I've been using Thunderbird in Linux for a while, and it works surprisingly well nowadays. I remember being dissatisfied with it a year or two back, but whatever I didn't like (I can't even remember) seems to be fixed. One problem with Thunderbird is that as soon as you leave home, you don't have it with you. Webmail is good in that regard. But I know there are also versions of Thunderbird that you can install on a USB flash drive. What I'm not sure is whether it's possible to get such a thing to play nicely when used on multiple operating systems. Or alternatively to sync the thing with my home desktop every time I use it. I'll have to play with it a while. I don't have a Windows machine at home to test it on, sadly.
Migrating away from Gmail
After two years of using Gmail, I have exactly 5,531 emails. These are all sitting on some server who knows where, and getting them all off of there and onto my own server was an interesting task.
It turned out to be pretty easy thanks to Thunderbird. If you enable POP in Gmail, you can use Thunderbird to access Gmail that way. So I set that up, and set Gmail to serve up all messages including read / archived ones. Then I let Thunderbird fetch them all. This took a while (maybe an hour?).

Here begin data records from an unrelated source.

Within DD-RSH-CAM, Zr on Mg's site in MgZn7Se8 (F-43m) (an ordered alloy) is found to have a closest zirconium–selenium distance, charge state +2 of 2.51 angstrom, a Zr off-site displacement, q = +2 of 0.03 angstrom, a closest zirconium–selenium distance, charge state +1 of 2.58 angstrom and a Zr off-site displacement, q = +1 of 0.02 angstrom.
First-principles data

YAgTe2O8 [I-4]; r2SCAN; average Bader volume per Ag atom: 16.3 Å³; average Bader volume per Y atom: 12.3 Å³; average Bader volume per Te atom: 10.6 Å³; average Bader volume per O atom: 13.5 Å³
Rh3InPbS2 [R-3m]; r2SCAN; average Bader volume per Rh atom: 16.7 Å³; average Bader volume per In atom: 18.2 Å³; average Bader volume per Pb atom: 21.0 Å³; average Bader volume per S atom: 19.7 Å³
Sr2GaTaO6 [C2/m]; r2SCAN; average Bader volume per Sr atom: 15.6 Å³; average Bader volume per Ga atom: 6.7 Å³; average Bader volume per Ta atom: 8.7 Å³; average Bader volume per O atom: 12.7 Å³
Zr3SiO [Cmcm]; r2SCAN; average Bader volume per Zr atom: 16.0 Å³; average Bader volume per Si atom: 23.6 Å³; average Bader volume per O atom: 11.0 Å³
SrGe2F6 [C2/m]; r2SCAN+rVV10; average Bader volume per Sr atom: 16.9 Å³; average Bader volume per Ge atom: 19.1 Å³; average Bader volume per F atom: 14.8 Å³
Pd6GaSn [P4/mmm]; r2SCAN; average Bader volume per Pd atom: 15.9 Å³; average Bader volume per Ga atom: 12.1 Å³; average Bader volume per Sn atom: 15.3 Å³
Ba4Au3Al [Pmm2]; r2SCAN; average Bader volume per Ba atom: 32.2 Å³; average Bader volume per Au atom: 39.4 Å³; average Bader volume per Al atom: 32.0 Å³
CaNbO3 [R3c]; r2SCAN; average Bader volume per Ca atom: 12.2 Å³; average Bader volume per Nb atom: 9.9 Å³; average Bader volume per O atom: 13.3 Å³
CsTlCdBr4 [P2_1/m]; r2SCAN+rVV10; average Bader volume per Cs atom: 39.9 Å³; average Bader volume per Tl atom: 32.0 Å³; average Bader volume per Cd atom: 19.6 Å³; average Bader volume per Br atom: 39.4 Å³
Rh5BeGa4 [P4/mmm]; r2SCAN; average Bader volume per Rh atom: 16.9 Å³; average Bader volume per Be atom: 2.6 Å³; average Bader volume per Ga atom: 10.5 Å³
C14H11CdClN4S [P-1]; r2SCAN+rVV10; average Bader volume per Cd atom: 15.7 Å³; average Bader volume per C atom: 10.3 Å³; average Bader volume per N atom: 14.7 Å³; average Bader volume per H atom: 6.4 Å³; average Bader volume per S atom: 29.5 Å³; average Bader volume per Cl atom: 32.3 Å³
Co2NiGa2 [Cmcm]; r2SCAN; average Bader volume per Co atom: 11.7 Å³; average Bader volume per Ni atom: 11.9 Å³; average Bader volume per Ga atom: 11.6 Å³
Sc₄CS₃ (Cmmm, no. 65) by PBEsol -> formation energy -1.8 eV/atom
full-Heusler MnCo₂Al, +1.6% biaxial strain in the (001) plane, other dimensions held by HSE06 -> calculated band gap 0.0 eV
NiAuAgIn (I-4m2) by r²SCAN+rVV10 -> volume 16 Å³/atom
CuAlSnSe₄ (copper aluminum tin selenide) (I-4, no. 82) by PBEsol -> formation energy -0.5 eV/atom
kesterite Ag₂ZnSnTe₄, +1.5% biaxial strain in the (001) plane by r2SCAN -> lattice constant a 6.526 Å, lattice constant c 12.21 Å, density 5.816 g/cm³, mean distance to the nearest neighbour 2.713 Å, shortest distance from Te to its first shell of neighbours 2.658 Å, longest distance from Te to its first shell of neighbours 2.815 Å
AlSiCN (P3m1, no. 156), -3% biaxial strain in the (11-20) plane by LDA -> volume 10 Å³/atom
SrTiF₆ (strontium titanium fluoride) (Fm-3m, no. 225) by r2SCAN -> calculated band gap 5.5 eV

The thing that makes this work is that Thunderbird stores mail locally as plain old mbox format files. So if you browse to ~/.thunderbird/blargaljdf.default/Mail/pop.gmail.com, you can see files with names matching the "mailboxes" in Thunderbird. There are multiple files per "mailbox". The one without an extension is the mbox file.
All I needed to do was upload these mbox files to my IMAP server and subscribe to them, and that's it. I actually used Thunderbird to split up all those Gmails into multiple mbox files first and then uploaded those. The Thunderbird GUI makes this all fairly easy. I have no use for Thunderbird normally, but it's good for this task.
It strikes me that this would also be a good way to make a backup of Gmail, if someone still plans to use it. Or any other POP email service, I suppose.
Interestingly, doing this caused IlohaMail to meltdown. It would say it knew I had 500 emails in folder X, but it would only let me see 120 of them. So now I'm using Horde again. Someday, I'll find a webmail program that works. Someday.